Performance

Distributed simulation

When a circuit is too large for one machine, QXel partitions the statevector across multiple nodes with MPI. Each rank holds a slice of the statevector and exchanges amplitudes with the others as gates are applied. You do not change your circuit code; you launch the same script under mpirun.

Two parallelism modes

• SPPN (single process per node): one MPI process per node manages all of that node's GPUs. Simplest to launch. • SPPD (single process per device): one MPI process per GPU. More processes, often better scaling on multi-GPU nodes.

Launching

Run the same Python script under mpirun. The --host argument lists each host and how many processes to start on it. Your script builds and runs the circuit exactly as on a single node; QXel detects the MPI world and distributes automatically.

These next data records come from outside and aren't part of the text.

Task: estimate the transition-state theory on r2SCAN+rVV10 result for the reaction Ru(EtCp)2 → C14H17Ru* + H* (by C-H scission; Ru(EtCp)2 = bis(ethylcyclopentadienyl)ruthenium) at a full inhibitor layer of iodoethane (bound by EtI → C2H4* + I* + ½ H2; 2.5 per nm²), less one molecule per cell, on bare Ru(0001) (1.57 nm² cell, gas at 10 Pa) (remark: not checked against measurements; assumes that the H is carried off; with estimated vibrations).
Answer: log₁₀ of the net reaction rate per surface site (s⁻¹) at 150 °C, side reactions ignored 4.2, log₁₀ of the net reaction rate per surface site (s⁻¹) at 250 °C, side reactions ignored 4.1 and log₁₀ of the net reaction rate per surface site (s⁻¹) at 350 °C, side reactions ignored 4.1

Task: estimate the transition-state theory on r2SCAN+rVV10 result for the reaction ZrCp(NMe2)3 → Zr(C5H5)(NMe2)2* + NMe2* (ZrCp(NMe2)3 = (cyclopentadienyl)tris(dimethylamido)zirconium) on clean tungsten (110) surface (lateral cell area 1.13 nm², under 10 Pa of gas) (remark: this method missed its lab check on sticking probabilities; crowded by its periodic images; the adsorbed molecule has a nearly broken bond; the product can fall back, so it assumes a further step that takes 1 s; with estimated vibrations).
Answer: log₁₀ of the net reaction rate per surface site (s⁻¹) at 150 °C, side reactions ignored -1.9, log₁₀ of the net reaction rate per surface site (s⁻¹) at 250 °C, side reactions ignored -0.7, log₁₀ of the net reaction rate per surface site (s⁻¹) at 350 °C, side reactions ignored -0.9 and log₁₀ of the net reaction rate per surface site (s⁻¹) at 450 °C, side reactions ignored -1.1

Q: What does transition-state theory on ωB97M-V//r2SCAN+rVV10 give for the reaction O-[C4H12NSi]* + Hf(NEtMe)4 → O-Hf(NEtMe)3* + [C4H12NSi]NEtMe (Hf(NEtMe)4 = tetrakis(ethylmethylamido)hafnium) at a full inhibitor layer of bis(dimethylamino)dimethylsilane (bound by SiMe2(NMe2)2 + H* → SiC4H12N* + C2H7N; 1.7 per nm²), less one molecule per cell, on amorphous HfO2 with 6.7 OH per nm² (1.19 nm² cell, gas at 10 Pa) (remark: not checked against measurements; crowded by its periodic images; from a constrained structure, not a true saddle; one patch of a glass that a learned potential made; with estimated vibrations)?
A: The log₁₀ of the net reaction rate per surface site (s⁻¹) at 150 °C, side reactions ignored is -5.5, the log₁₀ of the net reaction rate per surface site (s⁻¹) at 250 °C, side reactions ignored is -4.4 and the log₁₀ of the net reaction rate per surface site (s⁻¹) at 350 °C, side reactions ignored is -4.9.

Task: estimate the transition-state theory on optB88-vdW//r2SCAN+rVV10 result for the reaction O-[C4H12NSi]* + MoCl5 → O-MoCl4* + [C4H12NSi]Cl at a full inhibitor layer of bis(dimethylamino)dimethylsilane (bound by SiMe2(NMe2)2 + H* → SiC4H12N* + C2H7N; 1.8 per nm²) on non-crystalline Al2O3 with 7.2 surface OH groups per square nanometer (lateral cell area 1.11 nm², under 10 Pa of gas) (remark: not checked against measurements; an unconfirmed saddle; one patch of a glass that a learned potential made; other bonds change too; the slab has a lower form; with estimated vibrations).
Answer: log₁₀ of the net reaction rate per surface site (s⁻¹) at 250 °C, side reactions ignored -5.9, log₁₀ of the net reaction rate per surface site (s⁻¹) at 400 °C, side reactions ignored -5.1 and log₁₀ of the net reaction rate per surface site (s⁻¹) at 550 °C, side reactions ignored -4.6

SPPN across two nodes (one process each):

bash
mpirun --host node0:1,node1:1 python your_script.py

SPPD across two nodes with four GPUs each (four processes per node, eight total):

bash
mpirun --bind-to none --host node0:4,node1:4 python your_script.py
Note Distributed runs use GPU kernels, so set compute_type='cuda' in your script. QXel uses OpenMPI with UCX for inter-node communication (tested with OpenMPI 5.0.7 + UCX 1.18.0). See the repository's Development guide for building UCX and MPI with CUDA support. On QXel SaaS this is handled for you, so you just request multiple nodes.